• **WHAT YOU ARE ASKED TO DO**:
Answer these questions from the article on the San Antonio Book Festival.
(a) In what year was the first festival held?
(b) What had Stephen Harrigan and Bob Thompson both written books about?
(c) What did the audience do after Katy Flato introduced herself as the director?

Art Beat: San Antonio Style Bookfest

Artbeat
Director Katy Flato takes the reins

Back in 2013, during the first San Antonio Book Festival (SABF), Katy Flato served as moderator for a panel discussion between authors
Stephen Harrigan and Bob Thompson, who had both written books about hunting elusive legends. It was her role to address the audience first.

“So I welcomed them and then I said, ‘I am Katy Flato, the director of the San Antonio Book Festival,’ and they all started clapping. That’s when it hit me — we actually got it done!” says the now more seasoned director. “It was so heartwarming. We had been running on a very fast track to get the fest off the ground, a mad dash really, and it was actually happening, and everyone seemed to be jazzed up to be there.”

• **GIVEN RECORDS**:

Computed values

LuMoO$_3$ in No. 62 was studied in r2SCAN+U, where its density equals 8.80 g/cm³ and its energy above competing phases equals 15 meV/atom.
Within r2SCAN, Be$_4$HfN$_4$ in No. 87 is found to have a formation energy of -1.23 eV/atom.
A (100) slab of LiSr$_6$Mg$_{23}$ in No. 225 (alternative termination) was studied in r2SCAN, where its surface energy equals 0.70 J/m2.
Within r2SCAN, the (10-10) surface of ZrNb6 in R-3 is found to have a surface energy of 2.05 J/m2.
Within r2SCAN, In$_3$GeO$_6$ in No. 36 is found to have a formation energy of -1.67 eV/atom.
CsRb2VTe4 in Pnma was studied in r2SCAN+rVV10, where its density equals 4.38 g/cm³, its energy above competing phases equals -4 meV/atom and its cohesive energy equals 3.13 eV/atom.
Within r2SCAN+U, Ca$_3$Zn$_2$V$_3$O$_{12}$ in No. 142 is found to have a formation energy of -2.69 eV/atom.
TlNbI$_4$Br$_2$ in No. 1 was studied in r2SCAN+rVV10, where its calculated band gap equals 1.00 eV.
Within r2SCAN, the (112) surface of BaNi3P7 in Imm2 (no spin) is found to have a surface energy of 0.35 J/m2.
Within an optimally tuned hybrid (PBE-based), Sc$_2$Si$_4$O$_{11}$ in No. 15 is found to have a calculated excess of the least direct gap over the band gap, by the optimally tuned hybrid of 0.17 eV, a tuned share of exact exchange at short range of 35.2 % and a spread of the Wannier function that it's tuned on of 0.90 Å².
The (0001) surface of 2H-CrS2 in P63/mmc was studied in r2SCAN+rVV10, where its surface energy equals 0.19 J/m2.
Within r2SCAN, Cu$_2$TiSe$_3$ in No. 59 is found to have a magnetic moment of 0.00 μB/atom.
Within HSE06, YSi$_8$O in No. 166 (temperature: 300) is found to have a lattice thermal conductivity along c at 300 K by the Boltzmann equation in HSE06 of 13.48 W/(m K).
Pb$_2$Se$_7$O$_{16}$ in No. 1 was studied in PBEsol, where its formation energy equals -0.86 eV/atom.
Within r2SCAN, Sc$_4$Sb$_3$Se in No. 65 is found to have a magnetic moment of 0.00 μB/atom.
A (0001) slab of Hf$_3$B$_3$N in No. 166 was studied in r2SCAN, where its work function equals 4.70 eV.
Ni$_2$Cr$_2$Ti$_2$O$_9$ in No. 165 (temperature: 300) was studied in r2SCAN+U (remark: without scattering by spins), where its lattice thermal conductivity in its best direction at 300 K by the Boltzmann equation in r2SCAN+U equals 11.00 W/(m K), its mean lattice thermal conductivity with one isotope of each element at 300 K by the Boltzmann equation in r2SCAN+U equals 10.80 W/(m K), its lattice thermal conductivity along a at 300 K by the Boltzmann equation in r2SCAN+U equals 11.00 W/(m K), its lattice thermal conductivity along b at 300 K by the Boltzmann equation in r2SCAN+U equals 11.00 W/(m K) and its lattice thermal conductivity along c at 300 K by the Boltzmann equation in r2SCAN+U equals 10.02 W/(m K).
K12MoO6 in R-3 was studied in r2SCAN, where its shear modulus equals 3 GPa and its Young's modulus equals 8 GPa.
Within TASK, metaboric acid in No. 1 is found to have a calculated excess of the least direct gap over the band gap in TASK of 0.54 eV.
Sc$_4$O$_5$ in No. 87 (spin-orbit: if heavy) was studied in r2SCAN, where its phonon-limited resistivity at 300 K along the best direction in r2SCAN, with any correction for spin-orbit coupling equals 21.35 μΩ cm, its ratio of the highest to the lowest resistivity by direction in r2SCAN, with any correction for spin-orbit coupling equals 1.76, its phonon-limited resistivity at 77 K by Ziman's formula equals 1.43 μΩ cm, its rise of the phonon-limited resistivity with temperature at 300 K in r2SCAN, with any correction for spin-orbit coupling equals 0.460 % per K, its Drude lifetime of the electrons at 300 K in r2SCAN, with any correction for spin-orbit coupling equals 9.1 fs and its plasma energy in r2SCAN, with any correction for spin-orbit coupling equals 4.23 eV.
Within r2SCAN, Cs$_4$CdBi$_2$ in No. 166 is found to have a shear modulus of 4 GPa and a Young's modulus of 10 GPa.
Sb4O2TeSeS2 in Cm was studied in HSE06+D3, where its volume equals 22.5 Å³/atom.
Within r2SCAN, Ti$_5$Ge$_2$N$_8$ in No. 65 is found to have a density of 5.56 g/cm³, an energy above competing phases of 224 meV/atom, a cohesive energy of 5.78 eV/atom and a states at Fermi level of 0.20 per eV per atom.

• **ANSWER AREA**:
(a) The first festival was held in 2013.
(b) They had both written books about hunting elusive legends.
(c) They all started clapping.